Even if humans could instantly turn off all our emissions of greenhouse gases, the Earth would continue to heat up about two more degrees Fahrenheit by the turn of the century, according to a sophisticated new analysis published in Nature Climate Change. And if current emissions continue for 15 years, odds are good that the planet will see nearly three degrees (1.5 C) of warming by then.

"This 'committed warming' is critical to understand because it can tell us and policy makers how long we have, at current emission rates, before the planet will warm to certain thresholds," said co-author Robert Pincus, a scientist with CIRES at the University of Colorado Boulder and NOAA's Physical Sciences Division. "The window of opportunity on a 1.5-degree [C] target is closing."

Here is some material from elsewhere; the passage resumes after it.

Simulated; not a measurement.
{"formula": "NaCl", "space_group": "Fm-3m", "property": "the elastic constants, and the bulk, shear and Young's moduli", "method": {"name": "small strains, starting from the crystal as relaxed in vdW-DF-cx", "program": "VASP 6.6.1", "run_in": "vdW-DF-cx", "as_run": ["VASP strained the relaxed crystal, in vdW-DF-cx."], "in_general": "The cell is strained slightly along each independent direction, its atoms are relaxed, and the elastic constants are read from the stresses, in the ground state's own method and magnetic order. The moduli are Hill's means for a dense polycrystal at 0 K. They say how a perfect crystal gives at first, and nothing of when it yields or breaks. Our DFT code, VASP or ABINIT gives the forces and stresses, and our own scripts fit the constants to them. Outside our DFT code they also relax the atoms, and they correct VASP's stress for its cutoff."}, "notes": ["VASP strained the relaxed crystal, in vdW-DF-cx."], "values": {"bulk_modulus_in_GPa": 24, "shear_modulus_in_GPa": 16, "Young's_modulus_in_GPa": 38}, "structure": {"cell": {"a": 5.656}, "sites": [["Na", "4a", 0, 0, 0], ["Cl", "4b", 0.5, 0.5, 0.5]], "relaxed_in": "vdW-DF-cx", "starting_structure": "a measured one from the Crystallography Open Database"}, "notes_on_the_results": {"notes": ["Elastic constants in GPa (atoms relaxed under strains of about 1%): C₁₁ = 54.7, C₁₂ = 9.2, C₄₄ = 12.0.", "A polycrystal, by Hill's mean: bulk modulus 24.4 GPa, shear modulus 15.5 GPa, Young's modulus 38.4 GPa, Poisson's ratio 0.24."]}, "run_times": {"this_calculation": ["The learned potential PET-OMat, finite-difference Hessian to precondition DFT's relaxation, 2 runs (2 atoms): 1 s each on 4 vCPUs (AMD EPYC).", "VASP, vdW-DF-cx relaxation in a fixed cell for the elastic constants, 2 runs (2 atoms, 432 k-points, 1 step): 15 to 25 s each on 16 vCPUs (AMD EPYC).", "Together these used 11 vCPU-minutes."]}}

During United Nations meetings in Paris last year, 195 countries including the United States signed an agreement to keep global temperature rise less than 3.5 degrees F (2 C) above pre-industrial levels, and pursue efforts that would limit it further, to less than 3 degrees Fahrenheit (1.5 C) by 2100.

The new assessment by Pincus and lead author Thorsten Mauritsen, from the Max Planck Institute for Meteorology is unique in that it does not rely on computer model simulations, but rather on observations of the climate system to calculate Earth's climate commitment. Their work accounts for the capacity of oceans to absorb carbon, detailed data on the planet's energy imbalance, the climate-relevant behavior of fine particles in the atmosphere, and other factors.

Among Pincus' and Mauritsen's findings: "Our estimates are based on things that have already happened, things we can observe, and they point to the part of future warming that is already committed to by past emissions," said Mauritsen. "Future carbon dioxide emissions will then add extra warming on top of that commitment."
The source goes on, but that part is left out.